Search code examples
pythonexcelpandasopenpyxlmulti-index

How to export a multilevel index to excel using OpenPyXl with Index


How does one export the results of a pandas **multi-index dataframe ** to excel using openpyxl with the column headings and index values?

I would assume that I'd need to set index=True within the dataframe_to_rows() method. However, when I do this, it throws a ValueError: stating that it cannot convert IndexLabel values to excel. For example:

ValueError: Cannot convert ('Elf', 'Elrond') to Excel

What I'd expect to be loaded into excel is something similar to this:

enter image description here

My Current Code

import openpyxl
from openpyxl import Workbook
from openpyxl.utils.dataframe import dataframe_to_rows
from pathlib import Path

multi_df = df.set_index(['Film', 'Chapter', 'Race', 'Character']).sort_index()
subset_df = multi_df.loc[('The Fellowship Of The Ring', '01: Prologue'), :]
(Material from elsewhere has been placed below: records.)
Calculated properties

* orthorhombic TiPd₂Pt₃ (Cmmm): r2SCAN σ_abs/V for a small spherical nanoparticle in water at λ = 400–700 nm 8.6 μm²/μm³, σ_abs/V for a small spherical nanoparticle in water at λ = 700–1350 nm 3.6 μm²/μm³
* CaSi6N8 (Imm2): r2SCAN ρ 3.03 g/cm³
* cubic TiCoRhAl (F-43m): r2SCAN average Bader volume per Ti atom 9.1 Å³, average Bader volume per Co atom 15.3 Å³, average Bader volume per Rh atom 22.3 Å³, average Bader volume per Al atom 6.5 Å³
* orthorhombic CsPSeS₂ (Immm): r2SCAN+rVV10 formation enthalpy -0.79 eV/atom
* MgNiAu2 (P4/mmm): r2SCAN σ_abs/V for a small spherical nanoparticle in water at λ = 400–700 nm 15 μm²/μm³, σ_abs/V for a small spherical nanoparticle in water at λ = 700–1350 nm 4.4 μm²/μm³
* triclinic C₁₄H₁₆N₂O₆Zn (P-1): r2SCAN+rVV10 main component Vzz of the EFG tensor at N -7.58 ×10²¹ V/m², (Vxx − Vyy)/Vzz at the N site 0.26, N quadrupolar coupling constant CQ (absolute value) 3.75 MHz, maximum nitrogen nuclear quadrupole resonance (NQR) frequency 3.05 MHz, main component Vzz of the EFG tensor at Zn -4.41 ×10²¹ V/m², (Vxx − Vyy)/Vzz at the Zn site 0.46
* hexagonal Hf₄InGeC₂ (P-6m2): r2SCAN (remark: metallic, and in good metals electrons carry most of the heat) B/G 1.46, longitudinal wave speed cL 5.00 km s⁻¹, transverse acoustic velocity 2.99 km s⁻¹, average sound velocity 3.31 km s⁻¹, Debye temperature (ΘD) 385 K, κ_min 0.93 W/(m K)
* monoclinic Ba₃Pt₂Au₄ (C2/m): r2SCAN average volume per atom 27.5 Å³ per atom
* DyMgAg (P-62m): r2SCAN DOS at the Fermi level 0.75 per eV per atom
* tetragonal RbK₃H₄ (I4/mmm): r2SCAN n(Rb 4p) per atom summed over filled states 6.0, occupied Rb 4p band center relative to the valence band maximum -10.24 eV, n(K 3p) per atom summed over filled states 6.0, occupied K 3p band center relative to the valence band maximum -13.12 eV, n(H 1s) per atom summed over filled states 1.6, occupied H 1s band center relative to the valence band maximum -0.43 eV
* tetragonal BaAu₂Zn₂ (P4/nmm): r2SCAN B0 65 GPa
* Ti2CrAu (P4/mmm): r2SCAN Cr quadrupolar coupling constant CQ (absolute value) 15.9 MHz, maximum chromium nuclear quadrupole resonance (NQR) frequency 7.94 MHz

First-principles data

AlInO3 (R3c), (11-20) surface, 5.2 Å film by DFT (LDA) → electron affinity 5.4 eV
Rb₂Se₃ (Cmc2₁, no. 36), (110) face, 18.7 Å slab by PBE+D3 → electron affinity 2.8 eV
Mg₃Zn₂O₅ (Immm, no. 71), (001) face, 7.5 Å slab by PBE+D3(BJ) → electron affinity 3.1 eV
VOCl (Pmmn), sheet, 2 layers by DFT-r2SCAN → electron affinity 5.4 eV
TiSnS₄ (Imma, no. 74), (110) face, 7.6 Å slab by DFT-PBEsol → electron affinity 5.7 eV
SnGeO₄ (P2₁/c, no. 14), (001) face, 4.9 Å slab by DFT-PBEsol → electron affinity 6.3 eV
TiSiO₄ (titanium orthosilicate) (Cmmm, no. 65), (010) face, 12.5 Å slab by PBE+U → electron affinity 6.0 eV
MoSeTe (P6₃mc, no. 186), two-dimensional structure, 3-layer by DFT (LDA) (remark: doubtful) → electron affinity 5.4 eV
ZrTiO₄ (zirconium titanate), thin (100)-oriented layer, ~10 Å thick, outermost O replaced by S by DFT-r2SCAN → electron affinity 4.8 eV
LaSiGeTaO8 (I-4m2), (100) surface, 10.4 Å film by HSE06@PBE → electron affinity 3.6 eV
wurtzite lithium chloride, (112̄0) face, 7.9 Å slab by r2SCAN+D4 → electron affinity 1.3 eV
HfTiO₄ (hafnium titanate) (I4₁/amd, no. 141), (110) face, 4.8 Å slab by DFT-PBE → electron affinity 4.5 eV
ZrSiC₂ (R3m, no. 160), (112̄0) face, 9.9 Å slab by SCAN → electron affinity 2.7 eV
CdSe (cadmium selenide), thin (101̄0)-oriented layer, ~11 Å thick, outermost Se replaced by Te by DFT-PBE → electron affinity 4.2 eV
GeZrO₄ (Cmmm, no. 65), (100) face, 13.1 Å slab by DFT-r2SCAN → electron affinity 6.5 eV
BiSbTe₃ (C2/m, no. 12), two-dimensional structure, 2-layer by PBE+D3 → electron affinity 4.5 eV
AlN (aluminum nitride), (101̄0) face, 13.5 Å slab by HSE06@PBE → electron affinity 2.6 eV [experiment: AlN (P63mc): electron affinity 1.9 eV]
Na3ScCl6 (P21/c), (010) surface, 14.4 Å film by DFT-PBE → electron affinity 3.7 eV
In2AlP3 (Cc), (010) surface, 18.2 Å film by DFT-PBEsol → electron affinity 4.3 eV
GeBiSbTe₄ (P2₁/m, no. 11), two-dimensional structure, 2-layer by DFT (LDA) → electron affinity 4.5 eV
InGaAlSb₃ (P3m1, no. 156), (112̄0) face, 8.9 Å slab by DFT (LDA) → electron affinity 4.2 eV
GeSiO₄ (Pc, no. 7), (010) face, 5.1 Å slab by PBE0@PBE → electron affinity 3.1 eV
orthorhombic magnesium silicon nitride, (100) face, 13.2 Å slab by PBE+D3 → electron affinity 2.6 eV
Ge₄Si₃C (Cm, no. 8), (010) face, 9.4 Å slab by SCAN → electron affinity 4.7 eV
WSe₂ (tungsten diselenide), neutral vacancy on the Se sublattice (V_Se) in a sheet, periodic cell with 36 atoms by DFT-PBEsol → electron affinity 4.0 eV
Mg5ZnO6 (C2/m), (100) surface, 19.0 Å film by DFT-PBEsol → electron affinity 1.8 eV
Cd₆S₃TeSe₂ (P31m, no. 157), (101̄0) face, 6.5 Å slab by DFT-PBE → electron affinity 4.0 eV
Li₄NF (I4₁/a, no. 88), (001) face, 7.4 Å slab by DFT-PBEsol → electron affinity 1.5 eV
w-boron nitride, (112̄0) face, 10.2 Å slab by SCAN → electron affinity 2.4 eV [experiment: BN (cubic, F-43m): electron affinity -0.3 eV]
InGaSSe (R3m), sheet, 2 layers by optB86b-vdW → electron affinity 4.8 eV
Al2AsSb (P3m1), (11-20) surface, 6.3 Å film by DFT-PBEsol → electron affinity 4.6 eV
Si₂GeSn (R3m, no. 160), (112̄0) face, H-terminated 4.1 Å slab by revPBE → electron affinity 2.9 eV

DFT results

r2SCAN predicts that SrPt₄Au₈ [I4/mmm] (remark: metallic, and in good metals electrons carry most of the heat) has a B/G of 4.23, a longitudinal acoustic velocity of 3.30 km/s, a S-wave velocity V_S of 1.40 km/s, a mean acoustic wave velocity of 1.58 km/s, a θ_Debye of 178 K and a κ_ph,min of 0.48 W/(m·K).
r2SCAN gives K₂UTiN₄ [P2/m] a K 3p orbital occupancy per atom of 6.0, an occupied K 3p band centre relative to the VBM of -14.50 eV, a U 6d orbital occupancy per atom of 1.9, an occupied U 6d band centre relative to the VBM of -3.43 eV, a U 5f orbital occupancy per atom of 2.6 and an occupied U 5f band centre relative to the VBM of -1.89 eV.
r²SCAN+rVV10 shifted to the HSE06 gap gives InCSO₃F₃ [P-1] a refractive index in the long-wavelength limit of 1.67, an electronic dielectric constant of 2.80, a 589 nm refractive index of 1.71, a birefringence in the long-wavelength limit of 0.031, a Δn(589 nm) of 0.035 and a V_d of 29.
r2SCAN predicts that Cr₁₃Mn₃ [Amm2] has a mean atoms-in-molecules (AIM) basin volume for Cr of 13.3 Å^3 and a mean atoms-in-molecules (AIM) basin volume for Mn of 13.6 Å^3.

First-principles data

According to PBEsol, C2Hf2NTa (space group P3m1) (remark: without LO-TO splitting) has a highest phonon wavenumber at q = 0 (without LO–TO splitting) of 634 cm^-1.
According to PBEsol, La3IrPd2Sn3 (space group P-62m) (remark: without LO-TO splitting) has a highest phonon wavenumber at q = 0 (without LO–TO splitting) of 173 cm^-1.
At the rVV10 level, MoS6V2 (space group C2/m) (remark: without LO-TO splitting) shows a highest phonon wavenumber at q = 0 (without LO–TO splitting) of 429 cm^-1.
According to SevenNet-0 (machine-learned potential), F6MgZn2 (space group P-31m) (remark: without LO-TO splitting) has a highest phonon wavenumber at q = 0 (without LO–TO splitting) of 450 cm^-1.
At the PET-OMat-S (machine-learned potential) level, AlNbNiRu (space group F-43m) (remark: without LO-TO splitting) shows a highest phonon wavenumber at q = 0 (without LO–TO splitting) of 284 cm^-1.
According to PBEsol, Ru2Si4Zr3 (space group C2/m) (remark: without LO-TO splitting) has a highest phonon wavenumber at q = 0 (without LO–TO splitting) of 450 cm^-1.
According to PBEsol, InPt2Sc3 (space group P4/mmm) (remark: without LO-TO splitting) has a highest phonon wavenumber at q = 0 (without LO–TO splitting) of 279 cm^-1.
According to PBEsol, Co2Ni (space group I4/mmm) (remark: without LO-TO splitting) has a highest phonon wavenumber at q = 0 (without LO–TO splitting) of 266 cm^-1.
According to SevenNet-0 (machine-learned potential), AgCs3F4 (space group Immm) (remark: without LO-TO splitting) has a highest phonon wavenumber at q = 0 (without LO–TO splitting) of 284 cm^-1.
At the PBEsol level, BaIn3Bi2 (space group C2/m) (remark: without LO-TO splitting) shows a highest phonon wavenumber at q = 0 (without LO–TO splitting) of 137 cm^-1.
According to MACE-MPA-0 (machine-learned potential), MnNi9Pt2 (space group P-3m1) (remark: without LO-TO splitting) has a highest phonon wavenumber at q = 0 (without LO–TO splitting) of 263 cm^-1.
According to PBEsol, Mo3Nb2Ta (space group Pmma) (remark: without LO-TO splitting) has a highest phonon wavenumber at q = 0 (without LO–TO splitting) of 269 cm^-1.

# Read in TEMPLATE file from which a copy of the Template will be populated 
outfile = 'TEST_Pivot2XL_TEMPLATE.xlsx'
template_filename = 'YYMMDD-YYMMDD_LOTR_TEMPLATE.xlsx'
wb = openpyxl.load_workbook(Path(Path.cwd() / "ReportFiles" / "Summary" / str(template_filename)))

ws = wb["myPivot"]
for r in dataframe_to_rows(subset_df, index=True, header=True):
    ws.append(r)

wb.save(file)

NOTE: I have an existing excel template file with an empty Sheet titled "myPivot" that I want to write my pivot table into.

The Dataset I am using is here: https://www.kaggle.com/mokosan/lord-of-the-rings-character-data?select=WordsByCharacter.csv


Solution

  • Seems like this should do the trick for you:

    import pandas as pd
    from openpyxl import load_workbook
    
    df = pd.DataFrame({('A', 'A1'): [1, 2, 3],
                  ('A', 'A2'): [4, 5, 6],
                  ('B', 'B1'): [7, 8, 9]}).T
    print(f'original dataframe:\n {df.head()}')
    filename = 'test.xlsx'
    writer = pd.ExcelWriter(filename, engine='openpyxl', mode='a')
    writer.book = load_workbook(filename)
    writer.sheets = dict((ws.title, ws) for ws in writer.book.worksheets)
    df.to_excel(writer, 'sheet1')
    writer.save()
    

    output:

    original dataframe:
           0  1  2
    A A1  1  2  3
      A2  4  5  6
    B B1  7  8  9
    

    Excel file:
    enter image description here

    A file named test.xlsx should exist in the working directory for the code to work. Note that it will write to the beginning of the sheet and not append to what is already there.

    p.s - the assignment to writer.book and writer.sheets seem useless but the ExcelWriter uses them to figure out which sheets already exist and not write new ones instead.